### YOUR ASSIGNMENT
Please give the data again in full, precisely as it is written.

======== RECORDED DATA

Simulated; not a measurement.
{"formula": "Na2PbMgF6", "space_group": "R3", "property": "spin–orbit splittings at the band edges", "method": {"name": "r²SCAN with spin–orbit coupling", "program": "dft", "known_error": "In our tests on 11 semiconductors with no atom heavier than tellurium, r²SCAN's split-off energies were typically 5% under the measured ones (in Carrier and Wei, arXiv:cond-mat/0403409), while its gaps are usually too narrow, and its spin splittings have had only one test against measurement (Sakano et al., arXiv:1205.3005)."}, "notes": ["The bands, and so the gap, were made self-consistent with spin–orbit coupling, with no atom moved.", "Coordinates of k are in the reciprocal axes of the conventional cell.", "The remaining notes are on the crystal's structure and ground state.", "Without spin–orbit coupling, the gap in r²SCAN of a halide of Tl or Pb is typically about 10% too narrow.", "With spin–orbit coupling a gap in r²SCAN is usually too narrow, so it needn't be nearer the real one than the gap without."], "structure": {"cell": {"a": 5.696, "c": 15.016}, "sites": [["Na", "3a", 0, 0, 0], ["Na", "3a", 0, 0, 0.4893], ["Pb", "3a", 0, 0, 0.2119], ["Mg", "3a", 0, 0, 0.6984], ["F", "9b", 0.0166, 0.2783, 0.6106], ["F", "9b", 0.0145, 0.6377, 0.4309]], "relaxed_in": "r²SCAN", "starting_structure": "a calculated one from the Alexandria database"}, "values": {"r²SCAN_gap_without_the_coupling_eV": 5.23, "r²SCAN_gap_with_the_coupling_eV": 4.82, "valence_top_at": "near k = (0.15, 0.15, 1.5)", "conduction_bottom_at": "near k = (0.02, 0.02, 1.5)", "valence_spin_splitting_meV": 2, "conduction_spin_splitting_meV": 21, "conduction_spin_splitting_coefficient_α_eV_Å": 0.22}, "ground_state": {"method": "r²SCAN", "program": "dft", "energy_above_hull_meV_per_atom": 58, "magnetic_order": "none"}, "notes_on_the_results": {"notes": ["Without the coupling, neither edge is a threefold level that lies clear of the other bands, so no split-off energy is given.", "Spins at the valence edge: the band's two branches lie 2.4 meV apart. The edge is a valley away from the k-points at which time reversal makes them meet, so it has no linear coefficient.", "Spins at the conduction edge: the band's two branches lie 21 meV apart. The edge lies 0.046 Å⁻¹ from the zone-boundary point k = (0, 0, 1.5), where time reversal makes them meet, and 4.6 meV lower than the band there. Near that point they part by 2αk, with a linear coefficient α of 0.22 eV Å across [0 0 1] and next to nothing along it. The spins circle round the point at right angles to k, in Rashba's pattern. Their component along any one axis makes up at most 50% of their squared length, with each direction of k weighted by its splitting squared. Rashba's pattern makes up 94% of the spins' squared length, with the same weights."]}, "run_times": {"this_property": ["r²SCAN+SOC single point with band energies (10 atoms, 4×4×4 k-mesh, with a search for the band edges over many further k-points): 23 s on 16 vCPUs (Intel Xeon)."]}}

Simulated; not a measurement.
{"formula": "RbH2PO2", "space_group": "Pnma", "property": "elastic stiffness", "method": {"name": "r²SCAN, from the stresses under strains of about 1% with the atoms relaxed, at 0 K", "program": "dft", "known_error": "In our tests of r²SCAN on semiconductors and insulators without moments, the bulk modulus was typically 6% from the measured one (167 crystals), and the shear modulus 4%, mostly too high (57)."}, "notes": ["The constants are the independent ones, in Voigt's notation, with x along a and y in the plane of a and b.", "The first three moduli are a polycrystal's, as Hill's means of Reuss's and Voigt's bounds, and they give the sound speeds and the Debye temperature. The hydrostatic bulk modulus is a single crystal's, in the limit of zero pressure. The minimum conductivity is Cahill's estimate of what vibrations alone would carry in the same solid fully disordered, at high temperature, and isn't the crystal's.", "An elastically stable crystal can still have unstable vibrations.", "The remaining notes are on the crystal's structure and ground state.", "The gap in r²SCAN is typically 20 to 30% too narrow, by our tests."], "structure": {"cell": {"a": 7.887, "b": 6.444, "c": 7.528}, "sites": [["Rb", "4c", 0.1293, 0.25, 0.1394], ["H", "4c", -0.0177, 0.25, 0.5547], ["H", "4c", 0.2613, 0.25, 0.5509], ["P", "4c", 0.1232, 0.25, 0.6725], ["O", "8d", 0.1251, 0.0492, 0.7746]], "relaxed_in": "r²SCAN", "starting_structure": "a measured one from the Crystallography Open Database"}, "values": {"bulk_modulus_GPa": 15.6, "shear_modulus_GPa": 5.7, "young_modulus_GPa": 15.2, "poisson_ratio": 0.34, "elastically_stable": true, "elastic_constants_GPa": {"C11": 21.1, "C12": 16.2, "C13": 7.6, "C22": 43.9, "C23": 10.4, "C33": 20.2, "C44": 5.8, "C55": 4.4, "C66": 3.6}, "density_g_per_cm3": 2.61, "hydrostatic_bulk_modulus_GPa": 14.1, "bulk_modulus_bounds_GPa": [14.1, 17.1], "shear_modulus_bounds_GPa": [5.2, 6.2], "universal_anisotropy_index": 1.1, "bulk_over_shear_modulus": 2.74, "young_moduli_along_x_y_z_GPa": [14.3, 30.3, 16.8], "linear_compressibilities_along_x_y_z_per_TPa": [32.8, 2.15, 36.1], "longitudinal_sound_speed_km_per_s": 2.98, "transverse_sound_speed_km_per_s": 1.48, "mean_sound_speed_km_per_s": 1.66, "debye_temperature_K": 196, "minimum_lattice_thermal_conductivity_W_per_m_K": 0.52}, "ground_state": {"method": "r²SCAN", "program": "dft", "energy_above_hull_meV_per_atom": 37, "magnetic_order": "none"}, "run_times": {"this_property": ["r²SCAN relaxation in a fixed cell for the elastic constants, 7 runs (24 atoms, 48 k-points): from 15 s (6 steps) to 22 s (7 steps) on 16 vCPUs (AMD EPYC), summing to 2.2 min."]}}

================

### RESULT
Simulated; not a measurement.
{"formula": "Na2PbMgF6", "space_group": "R3", "property": "spin–orbit splittings at the band edges", "method": {"name": "r²SCAN with spin–orbit coupling", "program": "dft", "known_error": "In our tests on 11 semiconductors with no atom heavier than tellurium, r²SCAN's split-off energies were typically 5% under the measured ones (in Carrier and Wei, arXiv:cond-mat/0403409), while its gaps are usually too narrow, and its spin splittings have had only one test against measurement (Sakano et al., arXiv:1205.3005)."}, "notes": ["The bands, and so the gap, were made self-consistent with spin–orbit coupling, with no atom moved.", "Coordinates of k are in the reciprocal axes of the conventional cell.", "The remaining notes are on the crystal's structure and ground state.", "Without spin–orbit coupling, the gap in r²SCAN of a halide of Tl or Pb is typically about 10% too narrow.", "With spin–orbit coupling a gap in r²SCAN is usually too narrow, so it needn't be nearer the real one than the gap without."], "structure": {"cell": {"a": 5.696, "c": 15.016}, "sites": [["Na", "3a", 0, 0, 0], ["Na", "3a", 0, 0, 0.4893], ["Pb", "3a", 0, 0, 0.2119], ["Mg", "3a", 0, 0, 0.6984], ["F", "9b", 0.0166, 0.2783, 0.6106], ["F", "9b", 0.0145, 0.6377, 0.4309]], "relaxed_in": "r²SCAN", "starting_structure": "a calculated one from the Alexandria database"}, "values": {"r²SCAN_gap_without_the_coupling_eV": 5.23, "r²SCAN_gap_with_the_coupling_eV": 4.82, "valence_top_at": "near k = (0.15, 0.15, 1.5)", "conduction_bottom_at": "near k = (0.02, 0.02, 1.5)", "valence_spin_splitting_meV": 2, "conduction_spin_splitting_meV": 21, "conduction_spin_splitting_coefficient_α_eV_Å": 0.22}, "ground_state": {"method": "r²SCAN", "program": "dft", "energy_above_hull_meV_per_atom": 58, "magnetic_order": "none"}, "notes_on_the_results": {"notes": ["Without the coupling, neither edge is a threefold level that lies clear of the other bands, so no split-off energy is given.", "Spins at the valence edge: the band's two branches lie 2.4 meV apart. The edge is a valley away from the k-points at which time reversal makes them meet, so it has no linear coefficient.", "Spins at the conduction edge: the band's two branches lie 21 meV apart. The edge lies 0.046 Å⁻¹ from the zone-boundary point k = (0, 0, 1.5), where time reversal makes them meet, and 4.6 meV lower than the band there. Near that point they part by 2αk, with a linear coefficient α of 0.22 eV Å across [0 0 1] and next to nothing along it. The spins circle round the point at right angles to k, in Rashba's pattern. Their component along any one axis makes up at most 50% of their squared length, with each direction of k weighted by its splitting squared. Rashba's pattern makes up 94% of the spins' squared length, with the same weights."]}, "run_times": {"this_property": ["r²SCAN+SOC single point with band energies (10 atoms, 4×4×4 k-mesh, with a search for the band edges over many further k-points): 23 s on 16 vCPUs (Intel Xeon)."]}}

Simulated; not a measurement.
{"formula": "RbH2PO2", "space_group": "Pnma", "property": "elastic stiffness", "method": {"name": "r²SCAN, from the stresses under strains of about 1% with the atoms relaxed, at 0 K", "program": "dft", "known_error": "In our tests of r²SCAN on semiconductors and insulators without moments, the bulk modulus was typically 6% from the measured one (167 crystals), and the shear modulus 4%, mostly too high (57)."}, "notes": ["The constants are the independent ones, in Voigt's notation, with x along a and y in the plane of a and b.", "The first three moduli are a polycrystal's, as Hill's means of Reuss's and Voigt's bounds, and they give the sound speeds and the Debye temperature. The hydrostatic bulk modulus is a single crystal's, in the limit of zero pressure. The minimum conductivity is Cahill's estimate of what vibrations alone would carry in the same solid fully disordered, at high temperature, and isn't the crystal's.", "An elastically stable crystal can still have unstable vibrations.", "The remaining notes are on the crystal's structure and ground state.", "The gap in r²SCAN is typically 20 to 30% too narrow, by our tests."], "structure": {"cell": {"a": 7.887, "b": 6.444, "c": 7.528}, "sites": [["Rb", "4c", 0.1293, 0.25, 0.1394], ["H", "4c", -0.0177, 0.25, 0.5547], ["H", "4c", 0.2613, 0.25, 0.5509], ["P", "4c", 0.1232, 0.25, 0.6725], ["O", "8d", 0.1251, 0.0492, 0.7746]], "relaxed_in": "r²SCAN", "starting_structure": "a measured one from the Crystallography Open Database"}, "values": {"bulk_modulus_GPa": 15.6, "shear_modulus_GPa": 5.7, "young_modulus_GPa": 15.2, "poisson_ratio": 0.34, "elastically_stable": true, "elastic_constants_GPa": {"C11": 21.1, "C12": 16.2, "C13": 7.6, "C22": 43.9, "C23": 10.4, "C33": 20.2, "C44": 5.8, "C55": 4.4, "C66": 3.6}, "density_g_per_cm3": 2.61, "hydrostatic_bulk_modulus_GPa": 14.1, "bulk_modulus_bounds_GPa": [14.1, 17.1], "shear_modulus_bounds_GPa": [5.2, 6.2], "universal_anisotropy_index": 1.1, "bulk_over_shear_modulus": 2.74, "young_moduli_along_x_y_z_GPa": [14.3, 30.3, 16.8], "linear_compressibilities_along_x_y_z_per_TPa": [32.8, 2.15, 36.1], "longitudinal_sound_speed_km_per_s": 2.98, "transverse_sound_speed_km_per_s": 1.48, "mean_sound_speed_km_per_s": 1.66, "debye_temperature_K": 196, "minimum_lattice_thermal_conductivity_W_per_m_K": 0.52}, "ground_state": {"method": "r²SCAN", "program": "dft", "energy_above_hull_meV_per_atom": 37, "magnetic_order": "none"}, "run_times": {"this_property": ["r²SCAN relaxation in a fixed cell for the elastic constants, 7 runs (24 atoms, 48 k-points): from 15 s (6 steps) to 22 s (7 steps) on 16 vCPUs (AMD EPYC), summing to 2.2 min."]}}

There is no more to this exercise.